1. Windows Windows fatal exception: access violation
2. Linux Segmentation fault (core dumped) or Fatal Python error: Aborted
3. macOS Fatal Python error: Segmentation fault

Moreover, this behavior is non-deterministic and may not be reproducible locally. One of the observed sources of difference is that the CI runs on a server version of the OS. I have encountered cases where I cannot reproduce the error on my development machine, but I could on my server.

What is segfault

A segfault occurs when a program tries to access memory that is not allocated to it. In such situations, the OS will kill the program to prevent corruption. For security reasons, the OS does not allow handling this error, as it may be caused by malicious code.

An even worse scenario is when the addressed memory is allocated for a different object than the original pointer³ was pointing to.

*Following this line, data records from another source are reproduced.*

Simulation summary

1. uranium trialuminide in Pm$\bar{3}$m, #221, uniaxial [001] strain of +2.25%: LDA (remark: not the ground state) lowest zone-centre optic mode frequency (negative when imaginary) 176.6 cm^-1
2. Cs$_{2}$CdSnTeSe$_{3}$ in Cm, #8: MACE-MPA-0 (machine-learned potential) lowest zone-centre optic mode frequency (negative when imaginary) 20.91 cm^-1
3. SnPb2Si13 in P-42m: SG4 lowest zone-centre optic mode frequency (negative when imaginary) 50.00 cm^-1
4. YRu intermetallic in P6$_{3}$/mmc, #194: HSE06 lowest zone-centre optic mode frequency (negative when imaginary) 77.05 cm^-1
5. Na$_{2}$HCl in P4/mmm, #123: r²SCAN lowest zone-centre optic mode frequency (negative when imaginary) -59.36 cm^-1
6. Pb$_{5}$CdSe$_{3}$S$_{3}$ in P4/mmm, #123: PET-MAD-S 1.6 (machine-learned potential) lowest zone-centre optic mode frequency (negative when imaginary) -28.97 cm^-1
7. Au$_{2}$AgSn intermetallic in P4/mmm, #123: PBEsol lowest zone-centre optic mode frequency (negative when imaginary) 59.90 cm^-1
8. niobium antimonide (Nb$_{5}$Sb) in Cmmm, #65: PBEsol lowest zone-centre optic mode frequency (negative when imaginary) 77.82 cm^-1
9. ScAgZrSe4 in Imma: PET-OMat-S (machine-learned potential) lowest zone-centre optic mode frequency (negative when imaginary) 46.73 cm^-1
10. niobium cobalt antimonide (Nb$_{2}$CoSb) in P2$_{1}$/m, #11: PET-OMat-S (machine-learned potential) lowest zone-centre optic mode frequency (negative when imaginary) 91.79 cm^-1
11. GeSn$_{5}$N$_{8}$ in F$\bar{4}$3m, #216: PBEsol lowest zone-centre optic mode frequency (negative when imaginary) 93.26 cm^-1
12. Sc$_{2}$AsSb in P4/mmm, #123: PBEsol lowest zone-centre optic mode frequency (negative when imaginary) 83.03 cm^-1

CsPb<sub>2</sub>F<sub>5</sub> (space group #139) / r²SCAN+rVV10+SOC / average volume per atom 18.5 Å3/atom
Cr<sub>6</sub>AlSi (space group #123) / DFT (PBEsol) (remark: doubtful) / average volume per atom 11.8 Å3/atom
NaCaBN<sub>2</sub> (space group #119) / DFT (r2SCAN) / average volume per atom 17.7 Å3/atom
ordered CsAsTe0.5S0.5Se2 (space group P1) / DFT (PBEsol) / average volume per atom 33.8 Å3/atom
t-elemental selenium, -1.5% biaxial strain parallel to (10-10) / r²SCAN+D3(BJ) / average volume per atom 27.0 Å3/atom; vs experiment: unstrained Se (P3221): volume = 27.10 Å³/atom (diffraction)
Pt<sub>4</sub>S<sub>2</sub>Se<sub>5</sub>Te (space group #156) / rVV10 / average volume per atom 21.7 Å3/atom
magnesium carbodiimide (MgCN<sub>2</sub>) (space group #194), ε_[1-100] = -3.6%, uniaxial / DFT (PBEsol) / average volume per atom 10.6 Å3/atom
Hf<sub>2</sub>S<sub>3</sub> (space group #166) / rev-vdW-DF2 / average volume per atom 19.6 Å3/atom
TaPtSe<sub>3</sub>Te (space group #8), -2.4% biaxial strain parallel to (100) / vdW-DF-cx / average volume per atom 22.7 Å3/atom
elemental chlorine (Cl) (space group #14), at 3 gigapascals / HSE06+D3 / average volume per atom 24.2 Å3/atom; vs experiment: Cl (Cmce) at ambient pressure: volume = 29.05 Å³/atom (diffraction)
KIn<sub>3</sub>Br<sub>4</sub> (space group #65) / DFT (PBEsol) / average volume per atom 34.6 Å3/atom
Sn<sub>2</sub>SiGe<sub>3</sub> (space group #156) / DFT-LDA / average volume per atom 25.4 Å3/atom
beryllium monoxide (BeO) (space group #136), ε_[110] = +1%, uniaxial / DFT (r2SCAN) / average volume per atom 7.2 Å3/atom; vs experiment: unstrained BeO (P42/mnm): volume = 6.97 Å³/atom (diffraction)
Ta<sub>3</sub>NbCo<sub>4</sub>Ge<sub>4</sub> (space group #215), ε_[110] = +0.5%, uniaxial / HSE12 / average volume per atom 14.9 Å3/atom
LaGaAl (space group #194) / PET-OMat-S (machine-learned potential) / average volume per atom 24.6 Å3/atom
Mg<sub>4</sub>BrClI<sub>6</sub> (space group #8) / r²SCAN+D3(BJ)-ATM / average volume per atom 32.6 Å3/atom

We ran DFT-r2SCAN on a neutral O vacancy (VO) in CdSn3Nb2O9 [Cm, no. 8] and found that its ΔM_tot per vacancy is 0.00 Bohr magnetons.

We ran r²SCAN+rVV10 on Rb4ZrTe4 [P42/nmc] and found that its ρ is 3.81 g/cm3, its energy relative to the most stable decomposition products is -27 meV atom⁻¹ and its E_coh per atom is 3.37 eV per atom.

We ran DFT-r2SCAN on a (10-1)-oriented HoRuSi2 surface [P2_1/m, no. 11] and found that its work function φ is 3.40 eV.

We ran r²SCAN+rVV10 on a (310)-oriented Rb2Pb2O3 surface [I2_13, no. 199] and found that its surface formation energy is 0.52 J/m2.

When ZrPd8 [I4/mmm, no. 139] is calculated with DFT-r2SCAN, the total magnetic moment per atom is 0.00 Bohr magnetons per atom.

We ran DFT-PBEsol on Cr3B2 [P4/mbm, no. 127] and found that its formation energy is -0.48 eV per atom.

When xenotime-type dysprosium arsenate is calculated with DD-r²SCANH (remark: 4f levels left out), the computed band gap Eg is 7.71 eV.

When a (011)-oriented Pr3Cu4Si4 surface [Immm, no. 71] is calculated with DFT-r2SCAN, the work function φ is 3.35 eV.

Calculated properties

At the rev-vdW-DF2 with spin-orbit coupling level, a 5-monolayer WSe2 film with AbA BaB AbA BaB AbA stacking order (stacking sequence read from the bottom up, capital letters denote anions) (remark: not checked against measurements) shows an avg. ESP at layer 2 atoms minus avg. ESP at layer 1 atoms (bottom-up numbering) of 9.3 mV, an avg. ESP at layer 3 atoms minus avg. ESP at layer 2 atoms (bottom-up numbering) of 0.1 mV, an avg. ESP at layer 4 atoms minus avg. ESP at layer 3 atoms (bottom-up numbering) of -0.1 mV and an avg. ESP at layer 5 atoms minus avg. ESP at layer 4 atoms (bottom-up numbering) of -9.3 mV.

Computed values

| formula | space group | case | method | remark | result | experiment |
|---|---|---|---|---|---|---|
| ZnGa<sub>2</sub>GeN<sub>4</sub> | I-42m, tetragonal | temperature: 300, grain: 1 | Boltzmann equation in r2SCAN | - | direction-averaged lattice contribution to the thermal conductivity at 300 K from Boltzmann transport theory at the r2SCAN level 88.59 W/(m·K); minimum over directions of the lattice thermal conductivity κ<sub>l</sub> at 300 K from r2SCAN Boltzmann transport 86.92 W/(m·K); κ<sub>L</sub> anisotropy (max/min) at 300 K from the r²SCAN phonon BTE 1.06; mean fractional phonon linewidth at T = 300 K from r²SCAN Boltzmann transport calculations 0.39 %; fraction of the phonon thermal conductivity carried by interband tunneling at 300 K (r2SCAN BTE) 0.20 %; r2SCAN-BTE mean phonon thermal conductivity κ<sub>ph</sub> at 300 K with 1 nm grains 1.51 W/(m·K) | - |
| molybdenum rhenium boride (MoRe<sub>2</sub>B) | Cmcm, orthorhombic | - | DFT-PBEsol | - | average volume per atom 12.4 Å3/atom | - |
| rubidium copper oxide (RbCuO) | Cmcm, orthorhombic | - | r2SCAN+U | - | ρ 3.90 g/cm³ | - |
| BaTa2O6 | P4/mmm | - | DFT (r2SCAN) | - | ρ 7.77 g/cm³; energy above the convex hull of competing phases 56 meV per atom; E<sub>coh</sub> 7.12 eV atom⁻¹ | BaTa2O6 (hexagonal, P6/mmm): density = 7.65 g/cm³ (experimental density) |
| cesium nickel oxide (Cs<sub>2</sub>NiO<sub>4</sub>) | Pnma, orthorhombic | temperature: 600, bands: hse06, carriers: holes, doping: 19 | strained cells' stresses (r2SCAN+U) | - | longitudinal modulus M passed to AMSET 43 GPa | - |
| MnB4 | P21/c | gap: HSE06, wavelength: 365, period: 100, width: 30, height: 150 | Meep, on r2SCAN | - | WGP ER (λ = 365 nm) 40.0 dB; pass-axis transmittance of the wire grid at 365 nm 62 % | - |
| neodymium titanium niobium oxide (NdTiNbO<sub>6</sub>) | Pna2<sub>1</sub>, orthorhombic | - | r2SCANh | 4f levels left out | calculated band gap 4.36 eV | - |
| Cu-Zn-Al compound Cu<sub>4</sub>Zn<sub>3</sub>Al | Im-3m, cubic | - | DFT (r2SCAN) | - | magnetization M 0.00 μ_B/atom | - |
| HfNb3O6 | R-3 | temperature: 300, grain: 50 | DFT (r2SCAN) | - | maximum directional lattice thermal conductivity at 300 K from the Boltzmann transport equation with r2SCAN 14.72 W/(m·K); isotopically pure average lattice thermal conductivity at 300 K (r2SCAN, BTE) 13.38 W/(m·K); τ<sub>4ph</sub>⁻¹/τ<sub>tot</sub>⁻¹ for heat-carrying modes (r2SCAN-BTE, T = 300 K) 2.3 %; κ-weighted median phonon MFP (r2SCAN, BTE, 300 K) 138.8 nm; phononic thermal conductivity κ<sub>ph</sub> parallel to the crystallographic a axis at 300 K from the BTE at the r2SCAN level 12.68 W/(m·K); κ<sub>ph</sub>(300 K) parallel to b from the Peierls–Boltzmann equation at the r²SCAN level 12.68 W/(m·K) | - |
| zinc titanium nitride (Zn<sub>3</sub>Ti<sub>4</sub>N<sub>7</sub>) | R3, rhombohedral | - | DFT (r2SCAN) | - | modulus of rigidity 57 GPa; Young's modulus 154 GPa | - |
| cubic K<sub>2</sub>Sn<sub>2</sub>O<sub>3</sub> | - | - | hybrid DFT (HSE06) | - | calculated smallest direct gap 1.79 eV | - |
| ordered Hg<sub>0.5</sub>Cd<sub>0.5</sub>Br<sub>2</sub> | R-3m, rhombohedral | - | hybrid DFT (HSE06) | - | calculated band gap 3.05 eV | - |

## (10-10)-oriented 180° domain wall in MgTe with the wurtzite structure, zigzag inversion domain boundary of IDB* type, (0001) biaxial strain of -3%
r²SCAN+rVV10 results
average bond length of Mg in the domain interior: 2.759 angstrom
mean Mg bond length at the domain wall: 2.753 angstrom
average bond distance around Mg in the transition state of domain-wall migration: 2.732 angstrom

Simulation summary

When the (210) surface of tetragonal ScNi4As2 in P42/mnm, tetragonal (no spin) is calculated with DFT-r2SCAN, the electron work function is 3.99 eV.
Simulation summary

| formula | space group | functional | remark | result |
|---|---|---|---|---|
| Pd₅Bi | Cmme, no. 67 | r2SCAN meta-GGA | - | electronic DOS in a window of about ±0.4 eV centered on the Fermi energy 0.698 states/eV per atom; VRH shear modulus G 35.69 GPa; modulus of elasticity (Hill average) 99.32 GPa; Hill-averaged Poisson ratio 0.392; longitudinal wave velocity of the polycrystalline aggregate 3.998 km/s; speed of sound (shear waves, polycrystal) 1.688 km/s |
| ScICl | P-1, no. 2 | TM | doubtful: a label or description may not fit the structure that was computed | electronic DOS in a window of about ±0.4 eV centered on the Fermi energy 0.743 states/eV per atom |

Calculated properties

formula; space group; case; theory; result
MgLa6Al; P4/mmm; Sn substituting for Mg, 1 in 4; PBEsol; "lattice constant a 4.939 Å; lattice constant c 9.897 Å; mean distance from the doped site to its 12 nearest neighbours 3.483 Å; change in volume per atom -0.523 %"
NiSi2Ti; P4/mmm; -; PBE; "lattice constant a 3.812 Å; lattice constant c 3.536 Å"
DFT results

AlGaS4Sr (P4/nbm, tetragonal), using the SrGaAlSe4 cell parameters by DFT (PBEsol) → static dielectric constant 11.4
Al2Ga2N3P (P3m1, trigonal), +2.4% [1-100] uniaxial strain, lateral dimensions fixed by DFT (PBEsol) → mean distance to the nearest neighbour 1.991 Å, shortest distance from P to its first shell of neighbours 2.216 Å, longest distance from P to its first shell of neighbours 2.393 Å
H2HfSe (R3m, rhombohedral) by HSE12s → calculated band gap 1.13 eV
V2Ru3Zn (P4/mmm), -0.8% uniaxial strain along [001] by AM05 → density of states within about 0.2 eV of the Fermi level 0.672 states/eV per atom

Simulation summary

We ran r2SCAN+rVV10 on Ni2SbTe3 (P21) and found that its calculated density is 8.13 g/cm3, its formation energy with respect to competing phases is 56 meV per atom, its cohesive energy (E_coh) is 3.55 eV per atom and its electronic DOS g(EF) is 0.55 per eV per atom.

We ran r2SCAN on Li3CaCd6 (P6/mmm) (spin-unpolarized) and found that its calculated density is 5.59 g/cm3, its cohesive energy (E_coh) is 1.53 eV per atom and its electronic DOS g(EF) is 0.363 per eV per atom.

Simulation summary

Crystal  Space group  Theory  Result
Ca3Pt8Y  R3m  r²SCAN  average Bader volume of Ca 12.7 Å³; average Bader volume of Y 14.9 Å³; average Bader volume of Pt 21.4 Å³
Co2FeTi8  C2/m  r²SCAN  average Bader volume of Ti 12.4 Å³; average Bader volume of Fe 24.2 Å³; average Bader volume of Co 20.9 Å³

DFT results

Calculations on a sheet of BiSbSe2Te (C2/m) (2L) with PBE+D3(BJ) yield an electron affinity of 4.73 eV.

With PBE+D3, we obtain for Hg6SeTe5(010) (Cm) (13.7 Å thick film) an electron affinity of 4.49 eV.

This can lead to unpredictably modifying a different object, causing the test or program to fail unexpectedly.

How to prevent it

This section is based on my experience and may not be complete.

Ensure that all qt widgets are scheduled for deletion

All Qt objects have a deleteLater method that schedules the object for deletion. This allows for the safe deletion of the object, ensuring that all pending events are processed.

If you use some widget in your test that is not a child of any other widget, you should call deleteLater on it before the test ends. It is also good practice to ensure that the widget is hidden before deletion. So if your test requires showing the widget (e.g. screenshot test) you should hide it before deletion.

When using pytest for testing I suggest using the pytest-qt plugin. This plugin provides a qtbot fixture that can be used to interact with Qt objects. It also provides a qtbot.add_widget method that ensures deleteLater is called on the widget when the test ends.

If your widget requires special teardown you can use the before_close_func argument of the add_widget method.

Ensure all timers, animations and/or threads are stopped

I have observed that not stopping QTimer, QPropertyAnimation, QThread or QThreadPool can lead to a segfault. It may also lead to some other problems with your test.

So if you use any of these objects in your test you should ensure that they are stopped before the test ends.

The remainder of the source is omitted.